# Hard Real-time Scheduling Framework on CellBE

Bach D. Bui, Deepti K. Chivukula , Marco Caccamo, Lui Sha Department of Computer Science University of Illinois at Urbana Champaign {bachbui2, dchivuk2, mcaccamo, lrs}@uiuc.edu

# Introduction

In this research, we propose a real-time scheduling framework on the CellBE microprocessor [5], in order to handle the problem of unpredictable task execution time in hard real-time systems. A hard real-time system has strict requirements on timing behavior of tasks: (1) task worst case execution times (WCET) must be reliably estimated and (2) task deadlines must be guaranteed. Unfortunately, the modern computer architecture has been designed in such a way that the estimation of a tight bound WCET is very difficult. The problem lies in the uncontrollability of both the Front Side Bus (FSB), which is shared between CPU and DMA-enabled peripherals, and the cache. In a cache-based multitasking microprocessor system, a task execution time can be unexpectedly extended by the execution of other tasks or DMA-enabled peripherals [3, 4]. In our experiments [3], we observed that the extension in the execution time to be as high as 44%. This problem is potentially more severe in multiprocessor systems as they have more entities simultaneously competing for bus access.

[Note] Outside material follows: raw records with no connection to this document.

Relaxed surfaces of CaGe2O5 (Pbca)

Miller indices refer to the conventional cell with roughly a = 5.3 Å, b = 9.6 Å, c = 13.3 Å. A slab's termination, or an adsorbate's site, needn't be the most stable one. Unless it was free, the lattice is the bulk crystal's, which may come from another functional.

A (101) slab (24 Ca, 48 Ge and 120 O atoms), relaxed in r2SCAN with the first 112 atoms held:
192
Lattice="9.6194 0 0 0 14.5505 0 0 0 32.251" pbc="T T F"
O 1.551 12.714 11.749
Ge 0.105 5.976 11.955
Ge 6.51 6.539 11.963
O 3.643 2.559 12.1
Ge 3.109 13.774 12.066
O 4.834 7.285 12.183
O 9.595 0.417 12.345
O 0.698 9.997 12.26
O 4.785 14.467 12.417
O 5.508 4.887 12.503
O 0.024 7.599 12.579
Ge 7.919 1.11 12.696
O 8.453 12.325 12.662
Ge 1.701 8.345 12.8
Ge 4.914 8.908 12.808
O 6.36 2.17 13.014
O 0.698 4.675 13.036
O 3.643 12.178 13.031
Ge 4.705 1.525 13.077
Ca 1.486 2.324 13.162
O 2.355 6.687 13.288
O 3.259 9.333 13.296
Ca 8.133 9.547 13.293
O 2.455 0.094 13.559
O 7.165 6.523 13.7
Ca 1.486 11.62 13.965
O 6.36 11.834 13.962
O 7.264 14.48 13.971
Ca 8.133 4.293 14.096
O 8.921 1.942 14.223
O 3.259 4.447 14.245
Ge 4.914 5.092 14.182
O 5.976 8.989 14.227
Ge 4.705 12.26 14.451
Ge 7.919 12.823 14.459
Ge 1.701 5.507 14.562
O 1.166 8.843 14.596
O 9.595 13.568 14.68
O 4.111 1.73 14.756
O 4.834 6.7 14.842
O 0.024 6.2 14.913
O 8.921 11.171 14.999
O 4.785 13.883 15.075
O 5.976 4.058 15.159
Ge 6.51 7.394 15.192
Ge 3.109 0.078 15.296
Ge 9.515 0.641 15.304
O 1.166 3.911 15.527
O 8.069 8.454 15.51
O 4.111 10.959 15.532
Ge 0.105 7.809 15.573
Ca 3.323 8.608 15.659
O 1.551 1.066 15.792
Ca 6.296 1.28 15.79
O 2.455 12.971 15.784
O 2.355 6.377 16.055
O 7.264 12.807 16.196
Ca 3.323 3.353 16.461
O 8.069 3.567 16.459
O 7.165 6.213 16.467
Ca 6.296 10.577 16.592
O 8.453 0.722 16.724
O 5.508 8.225 16.719
O 1.551 10.73 16.741
Ge 9.515 11.375 16.678
Ge 0.105 3.993 16.947
Ge 6.51 4.556 16.955
O 3.643 0.576 17.092
Ge 3.109 11.79 17.059
O 4.834 5.301 17.176
O 0.698 8.013 17.252
O 9.595 12.984 17.338
O 4.785 12.484 17.409
O 5.508 2.904 17.495
O 0.024 5.616 17.571
O 8.453 10.342 17.655
Ge 7.919 13.677 17.689
Ge 1.701 6.361 17.792
Ge 4.914 6.924 17.8
O 6.36 0.187 18.006
O 0.698 2.692 18.028
O 3.643 10.195 18.024
Ge 4.705 14.092 18.069
Ca 1.486 0.341 18.155
O 2.355 4.704 18.28
O 3.259 7.35 18.289
Ca 8.133 7.564 18.286
O 2.455 12.661 18.551
O 7.165 4.54 18.692
Ca 1.486 9.637 18.958
O 6.36 9.851 18.955
O 7.264 12.497 18.963
Ca 8.133 2.31 19.089
O 3.259 2.463 19.237
Ge 4.914 3.108 19.174
O 5.976 7.006 19.22
O 8.921 14.509 19.215
Ge 4.705 10.277 19.443
Ge 7.919 10.84 19.451
Ge 1.701 3.523 19.555
O 1.166 6.859 19.589
O 9.595 11.585 19.672
O 4.111 14.297 19.748
O 4.834 4.717 19.834
O 0.024 4.217 19.906
O 8.921 9.187 19.991
O 4.785 11.899 20.068
O 5.976 2.075 20.151
Ge 6.51 5.411 20.185
Ge 3.109 12.645 20.288
Ge 9.515 13.208 20.296
O 8.069 6.471 20.502
O 5.711 6.058 7.512
Ca 7.838 5.535 7.957
O 3.37 13.922 8.049
Ge 5.177 6.881 8.884
O 8.067 7.408 8.877
O 6.318 13.85 8.999
O 3.36 6.724 9.124
Ca 1.447 13.413 9.061
O 8.876 4.056 9.189
O 5.607 8.583 9.249
Ge 4.581 14.212 9.192
O 9.543 0.86 9.264
O 0.756 8.587 9.254
O 7.357 1.941 9.408
O 4.45 1.47 9.644
O 1.447 11.154 9.635
Ge 7.752 0.226 9.67
Ge 1.932 7.468 9.82
Ge 7.318 8.589 9.825
Ge 9.238 2.529 9.883
O 8.838 13.165 10.046
O 8.24 10.11 10.135
O 1.592 2.922 10.335
O 5.794 5.867 10.262
Ge 0.389 10.014 10.343
Ge 2.972 1.889 10.487
O 4.115 12.993 10.532
O 1.272 6.002 10.597
Ca 6.71 3.607 10.792
O 2.306 0.332 10.864
Ca 3.28 10.817 11.041
O 2.552 8.412 11.157
O 7.215 0.095 11.371
Ca 3.477 5.551 11.517
O 7.228 8.135 11.54
O 8.059 5.449 11.633
Ca 6.281 12.472 11.573
O 8.624 2.61 11.655
Ge 9.499 13.365 11.693
O 5.361 10.227 11.751
O 4.258 8.957 20.5
O 0.995 2.024 20.596
Ge 0.12 5.819 20.558
O 1.561 13.735 20.618
Ca 3.338 6.712 20.678
O 2.392 11.049 20.711
Ca 6.142 13.633 20.734
O 2.405 4.539 20.88
O 7.068 10.772 21.094
Ca 6.34 8.368 21.21
O 7.314 4.301 21.387
Ca 2.91 1.027 21.459
O 5.505 6.191 21.719
O 8.347 13.182 21.654
Ge 6.648 2.745 21.764
O 8.028 1.712 21.916
Ge 9.231 9.17 21.908
O 3.826 13.318 21.989
O 1.38 9.074 22.116
O 0.781 6.019 22.205
Ge 0.381 2.105 22.368
Ge 2.302 10.595 22.426
Ge 7.687 11.716 22.431
O 5.169 3.164 22.607
Ge 1.867 4.408 22.581
O 8.172 8.03 22.616
O 2.262 2.693 22.843
O 0.076 3.773 22.987
O 4.012 10.601 23.002
O 8.863 10.597 22.997
O 0.744 0.577 23.062
Ge 5.038 4.972 23.059
O 6.26 12.46 23.127
Ca 8.172 5.771 23.19
O 3.302 5.334 23.252
O 1.553 11.776 23.374
Ge 4.442 12.303 23.367
O 6.249 5.263 24.202
Ca 1.781 13.65 24.294
O 3.908 13.126 24.739

A (131) slab (32 Ca, 64 Ge and 160 O atoms), relaxed in r2SCAN with the first 100 atoms held:
256
Lattice="14.5505 0 0 -5.9501 17.8006 0 0 0 26.0834" pbc="T T F"
O 8.507 0.388 11.014
O 4.217 13.669 11.058
Ge -2.856 16.937 11.106
O 1.913 0.562 11.245
Ge 0.078 8.124 11.162
Ge -1.343 14.068 11.161
Ge 9.377 1.998 11.271
O 10.209 3.824 11.252
Ge 8.908 5.054 11.337
Ge 1.525 5.394 11.306
Ge 6.361 10.985 11.326
Ca 0.341 11.406 11.342
Ca 3.264 2.616 11.413
Ca 8.608 8.313 11.539
Ge 5.826 14.181 11.482
O 8.358 16.62 11.538
Ca 5.58 17.324 11.61
O 4.887 4.477 11.672
O 1.73 7.128 11.714
Ca 12.56 3.292 11.847
Ca 9.637 12.082 11.776
O 6.859 12.786 11.848
Ge 9.392 15.224 11.903
Ca 6.276 0.199 12.043
Ge 12.26 6.55 12.049
Ca 3.353 8.989 11.973
Ge 0.256 0.62 12.059
Ge 5.092 6.211 12.079
O 10.959 7.781 12.133
Ge -2.76 9.607 12.115
O 4.704 11.042 12.141
Ge 6.539 3.481 12.223
Ge 2.01 15.337 12.225
Ge 3.523 12.468 12.279
O -3.55 15.736 12.327
O 0.24 2.435 12.447
O 6.7 6.809 12.368
O -1.89 11.216 12.371
O 1.928 13.569 12.351
O 8.197 2.717 12.51
O -0.668 7.032 12.454
O 3.633 15.906 12.495
O 0.576 9.347 12.583
O 2.17 4.446 12.665
O 10.437 1.423 12.753
O -0.917 13.584 12.817
O -2.025 17.68 12.775
O 7.35 10.561 12.906
O 6.03 15.273 12.889
O 8.989 5.675 12.997
O 10.195 10.13 13.086
O 13.154 0.532 13.194
O 11.834 5.245 13.178
O 5.551 2.221 13.266
O 8.747 14.383 13.33
O 0.709 15.926 13.309
O 2.463 11.359 13.419
O 4.058 6.459 13.501
O 5.301 8.773 13.63
O -3.563 13.089 13.574
O 4.394 13.371 13.636
O -4.949 17.7 13.589
O 2.706 2.236 13.733
O 6.523 4.589 13.712
O -2.067 8.996 13.715
O 8.184 0.07 13.756
Ge 1.11 3.337 13.804
Ge 2.624 0.468 13.859
O -0.07 4.763 13.943
Ge -1.906 12.324 13.86
Ge 7.394 6.199 13.968
O 8.225 8.025 13.95
Ge 6.924 9.255 14.035
Ge -0.458 9.595 14.004
Ge 4.378 15.186 14.024
Ca -1.643 15.607 14.04
Ca 1.28 6.817 14.111
Ge 9.792 0.581 14.18
O 12.325 3.02 14.236
Ca 6.624 12.514 14.237
Ca 9.547 3.724 14.308
O 2.904 8.678 14.369
O -0.254 11.329 14.412
Ca 10.577 7.492 14.545
Ca 7.654 16.282 14.474
O 4.876 16.986 14.546
Ge 13.359 1.624 14.601
Ca 4.293 4.399 14.741
Ge 10.277 10.751 14.747
Ca 1.37 13.189 14.671
Ge 12.823 4.82 14.757
Ge 3.108 10.412 14.777
O 8.975 11.982 14.831
Ge 9.807 13.808 14.813
O 2.72 15.243 14.839
Ge 5.976 1.738 14.923
Ge 4.556 7.682 14.921
O 0.417 2.136 15.025
Ge 1.54 16.669 14.977
O -3.873 15.417 15.069
O 2.333 4.73 7.234
O -0.261 8.827 7.425
Ca 1.321 6.916 7.746
O 0.307 11.829 7.749
Ca 6.087 12.523 7.666
O 7.724 11.004 7.754
O 8.866 5.26 7.907
O -0.918 5.764 7.867
O 11.129 9.508 7.924
O 4.685 14.405 7.857
O 7.402 14.549 7.941
O 9.473 0.798 8.022
O 12.13 1.757 7.951
O 1.141 0.133 8.052
Ca 4.678 4.966 8.093
O 3.523 11.971 8.075
O 5.932 3.206 8.215
O 3.579 7.023 8.164
O 5.714 9.042 8.157
O -2.068 14.032 8.21
O 6.396 17.069 8.227
O 0.278 2.908 8.288
O 1.946 16.091 8.25
Ge -0.026 10.163 8.427
Ca 10.147 3.477 8.51
Ge 1.782 3.739 8.475
Ca -2.134 7.797 8.451
O 8.418 8.197 8.514
Ge 7.332 9.581 8.546
Ge 5.94 15.359 8.465
Ge -0.987 12.734 8.551
Ge 11.048 0.445 8.724
Ge 8.002 6.466 8.743
O 10.332 12.378 8.737
O 6.223 6.489 8.872
Ca -0.131 16.302 8.93
O 6.803 0.513 9.017
Ge 2.372 0.729 8.968
O 2.869 2.392 8.989
Ge -3.496 10.762 9.027
Ca 2.862 14.146 9.011
Ca 8.511 16.263 8.999
Ge 13.396 2.237 9.059
Ge 4.733 7.899 9.093
O -1.628 11.152 9.128
Ge 2.56 17.468 9.212
Ge 6.774 2.276 9.346
Ge -3.729 13.973 9.417
Ge -1.018 5.356 9.535
Ge 3.813 11.089 9.492
O -3.742 15.764 9.507
O 12.603 3.743 9.574
O 4.287 16.785 9.604
O 3.829 0.047 9.692
O 8.48 2.658 9.702
O 0.068 7.057 9.727
O 3.7 9.348 9.745
O 5.563 11.533 9.767
O 2.379 4.674 9.932
O 0.769 9.72 9.913
O -0.142 13.369 10.014
O 10.985 1.494 10.289
O 12.113 6.124 10.341
O 8.996 6.474 10.307
O 6.359 15.307 10.268
O 13.78 1.128 10.4
O 7.371 9.821 10.43
O 9.266 14.063 10.561
O 10.607 10.291 10.673
O 1.383 15.818 10.704
O -1.58 8.928 10.836
O 2.658 11.653 10.773
O -2.817 13.268 10.768
O 5.911 2.218 10.925
O -0.073 4.714 10.931
O 4.528 7.337 10.855
O 7.285 4.58 10.974
O -1.331 15.812 10.959
O -2.651 11.225 15.109
O 0.014 17.794 15.124
O 6.214 6.878 15.248
O 0.105 8.468 15.228
O 4.706 11.091 15.152
O -1.277 13.587 15.158
O 7.451 2.538 15.316
O 1.975 4.152 15.311
O 8.577 5.514 15.41
O -2.699 17.788 15.379
O 9.918 1.743 15.523
O 11.813 5.985 15.654
O 7.071 9.682 15.743
O 5.404 14.678 15.683
O 12.826 0.498 15.815
O 10.188 9.332 15.776
O 8.199 14.312 15.795
O 4.776 2.436 16.069
O 3.864 6.086 16.171
O 2.254 11.132 16.151
O -0.929 4.273 16.316
O 0.933 6.458 16.339
O 4.566 8.748 16.356
O -3.847 13.147 16.381
O 0.804 15.758 16.392
Ge 5.652 10.449 16.549
O 6.581 12.062 16.509
O -5.603 16.821 16.479
O 8.376 0.042 16.577
Ge 0.821 4.716 16.591
Ge 8.363 1.832 16.666
Ge -2.141 13.529 16.737
Ge -3.877 16.138 16.872
O 6.262 4.653 16.956
Ge -0.099 7.907 16.99
Ge 5.788 13.568 17.024
Ca 1.772 1.66 17.072
Ge 8.13 5.043 17.057
O 1.765 13.414 17.094
Ge 2.261 15.077 17.116
O -2.169 15.292 17.066
Ca 4.723 17.344 17.084
O -1.589 9.316 17.212
Ca -1.185 17.304 17.153
O 8.852 3.427 17.346
Ge 11.182 9.339 17.34
Ge 8.136 15.361 17.36
Ge 5.621 3.071 17.532
Ge 11.852 6.224 17.537
Ge 13.244 0.447 17.618
O 10.766 7.609 17.57
Ca 6.768 8.008 17.633
Ge 2.852 12.067 17.608
Ca 9.037 12.329 17.574
Ge 4.659 5.643 17.657
O 4.355 12.897 17.795
O -3.263 17.515 17.833
O 6.702 1.773 17.873
O -1.081 6.763 17.927
O 1.055 8.782 17.919
O -1.298 12.6 17.868
O 6.838 16.537 17.856
O 1.111 3.834 18.009
Ca -0.044 10.84 17.99
O 3.492 15.673 18.031
O 11.782 1.257 18.142
O 7.054 14.049 18.132
O -4.839 15.008 18.062
O -0.051 1.401 18.226
O 8.055 6.297 18.159
O 5.552 10.041 18.216
O 10.319 10.546 18.176
O 4.327 3.977 18.335
O 11.46 4.802 18.329
Ca 3.313 8.89 18.337
Ca 13.097 3.283 18.417
O 4.895 6.978 18.658
O 2.301 11.076 18.849

A (112) slab (24 Ca, 48 Ge and 120 O atoms), relaxed in r2SCAN with the first 74 atoms held:
192
Lattice="11.0178 0 0 5.2386 16.4575 0 0 0 27.162" pbc="T T F"
O 1.662 4.199 11.449
Ge 8.25 13.868 11.499
O 7.049 4.074 11.629
Ge 13.705 13.813 11.579
O 4.499 1.771 11.656
Ge 3.092 3.062 11.729
O 9.748 12.801 11.679
O 12.298 15.104 11.652
Ge 8.547 3.007 11.809
O 9.86 1.62 11.874
O 4.117 12.676 11.859
O 15.122 15.186 11.944
O 7.356 1.491 12.019
O 4.183 4.528 12.002
O 6.889 12.729 12.042
O 5.809 6.552 12.118
O 2.984 6.854 12.092
O 11.17 6.4 12.336
Ge 6.941 10.899 12.294
Ge 12.395 10.844 12.373
Ge 12.76 5.615 12.458
O 8.665 6.31 12.508
Ge 11.45 1.781 12.653
Ge 7.11 5.471 12.666
O 7.274 8.97 12.731
Ca 9.731 8.953 12.819
Ge 5.8 1.637 12.861
Ca 4.153 8.883 12.92
O 12.138 9.031 13.011
O 8.438 11.104 13.356
O 2.873 2.589 13.511
O 13.825 10.979 13.536
O 13.447 13.85 13.501
O 8.583 14.135 13.46
Ca 11.04 14.058 13.506
Ca 8.715 0.214 13.555
O 11.371 3.222 13.626
O 8.598 3.412 13.611
O 5.579 10.79 13.551
Ca 5.463 13.988 13.607
Ca 3.137 0.143 13.656
O 5.594 0.067 13.702
O 0.73 0.351 13.661
O 11.304 11.613 13.651
O 5.739 3.097 13.806
O 2.04 5.171 14.151
Ca 10.025 5.319 14.242
Ca 4.447 5.249 14.343
Ge 8.378 12.565 14.301
O 6.904 5.232 14.431
Ge 7.068 8.731 14.496
Ge 13.745 12.421 14.509
O 5.512 7.892 14.654
Ge 12.436 8.587 14.704
Ge 1.782 3.358 14.789
O 3.008 7.801 14.826
Ge 7.237 3.302 14.868
O 8.369 7.65 15.044
O 7.289 1.473 15.12
O 11.193 7.348 15.07
O 6.822 12.711 15.143
O 9.995 9.674 15.16
O 15.312 15.474 15.218
O 10.061 1.525 15.303
O 4.317 12.582 15.288
Ge 11.086 11.14 15.433
Ge 5.631 11.195 15.353
O 4.43 1.4 15.483
O 7.129 10.128 15.533
O 9.678 12.431 15.506
O 7.119 15.555 15.51
Ge 0.473 0.389 15.583
Ge 5.927 0.333 15.663
O 12.515 10.003 15.713
O 5.998 6.72 7.251
O 4.591 7.205 7.284
O 4.221 4.308 7.441
O 10.232 6.815 7.522
O 7.018 4.007 7.839
O 1.413 4.377 7.883
Ge 5.667 5.155 7.979
O 8.865 15.064 7.953
O 9.937 3.977 8.149
Ge 11.004 5.419 8.192
O 8.421 8.955 8.401
O 2.873 9.018 8.522
O 5.859 9.502 8.481
Ge 14.894 13.532 8.477
Ge 4.489 8.511 8.561
Ca 7.394 10.958 8.629
Ge 2.984 4.416 8.708
Ge 9.899 8.194 8.741
Ge 9.462 13.67 8.729
O 11.382 9.016 8.791
O 9.874 11.793 8.819
Ge 8.377 4.185 8.962
Ca 12.557 10.857 9.021
O 14.717 11.767 9.192
O 11.108 14.011 9.27
O 5.439 13.871 9.429
Ca 2.699 0.034 9.625
O 6.247 0.412 9.611
O 3.032 5.871 9.65
O 11.009 0.247 9.692
O 3.236 2.936 9.68
O 5.5 5.066 9.722
O 8.406 5.744 9.718
O 11.271 5.898 9.842
O 8.082 13.277 9.775
O 13.909 14.405 9.821
Ca 5.807 2.629 9.919
O 8.29 2.638 9.852
Ca 11.247 2.786 9.885
Ca 8.548 0.28 10.108
O 4.777 7.71 10.187
Ca 12.811 7.904 10.195
Ca 7.114 8.237 10.282
Ge 11.092 15.372 10.369
O 9.602 7.784 10.549
Ge 9.722 11.424 10.62
Ge 5.335 15.176 10.573
O 8.196 10.522 10.802
Ge 4.108 11.267 10.825
Ge 4.432 6.041 10.924
Ge 9.822 6.011 11.029
O 5.622 10.386 11.065
O 9.441 15.39 11.098
O 9.865 4.155 11.245
O 13.805 10.055 11.184
O 10.993 10.344 11.183
O 12.576 12.378 11.331
O 1.694 1.693 11.38
O 6.95 15.243 11.403
O 1.601 1.824 15.831
O 12.483 12.509 15.782
O 12.467 15.417 15.759
O 4.313 10.046 15.917
O 3.185 3.857 15.979
O 11.391 4.146 15.978
O 8.556 3.816 16.097
Ge 4.356 8.191 16.133
O 9.975 15.27 16.064
Ge 9.745 8.161 16.238
Ge 10.07 2.935 16.337
O 5.981 3.68 16.36
Ge 4.455 2.778 16.542
O 4.576 6.418 16.613
Ge 14.081 15.483 16.589
Ge 8.324 15.287 16.793
Ca 7.064 5.965 16.88
Ca 12.384 6.298 16.967
O 9.401 6.491 16.975
Ca 5.63 13.922 17.054
Ca 8.371 11.573 17.243
O 2.906 8.304 17.32
Ca 13.948 11.415 17.277
O 5.888 11.564 17.31
O 5.508 16.254 17.342
O 6.096 0.924 17.387
O 5.772 8.458 17.444
O 8.677 9.136 17.44
O 11.146 8.331 17.512
O 10.942 11.266 17.482
O 14.187 13.954 17.47
Ca 11.479 14.167 17.537
O 7.931 13.79 17.551
O 8.738 0.33 17.733
O 3.069 0.191 17.892
O 10.478 2.435 17.97
Ca 1.62 3.345 18.141
Ge 5.801 10.017 18.2
O 4.304 2.409 18.343
Ge 4.715 0.532 18.433
O 2.796 5.186 18.371
Ge 4.279 6.008 18.421
Ca 6.784 3.243 18.534
Ge 11.194 9.786 18.455
O 11.304 5.184 18.64
Ge 9.689 5.691 18.601
Ge 10.301 0.67 18.686
O 8.318 4.699 18.681
O 5.757 5.247 18.761
Ge 3.174 8.783 18.97
O 4.24 10.224 19.013
Ge 8.511 9.046 19.183
O 10.551 15.595 19.209
O 12.765 9.825 19.279
O 7.16 10.194 19.323
O 3.946 7.387 19.64
O 9.957 9.894 19.721
O 9.587 6.996 19.878
O 8.179 7.482 19.911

Recently, there have been several advanced multiprocessor systems being developed, possessing real-time-amicable features. Among many, the Cell Broadband Engine Architecture (CellBE) [5] is most distinguished for its remarkable high performance and low cost. The CellBE is a heterogeneous chip multiprocessor. It consists of an IBM 64-bit Power Architecture core called the Power Processing Element (PPE), augmented with eight co-processors called Synergistic Processor Elements (SPE), which contain 256KB of Local Storage (LS). All processing units and peripherals communicate with main memory and other units through the Element Interconnect Bus, which acts as the FSB (Fig. 1 [5]). The EIB consists of four data rings, two of which run clockwise and the other two counterclockwise. Each ring can allow up to three non overlapping concurrent data transfers, which permits the bus system to have a maximum of twelve concurrent transactions. More importantly, the EIB access is software controllable.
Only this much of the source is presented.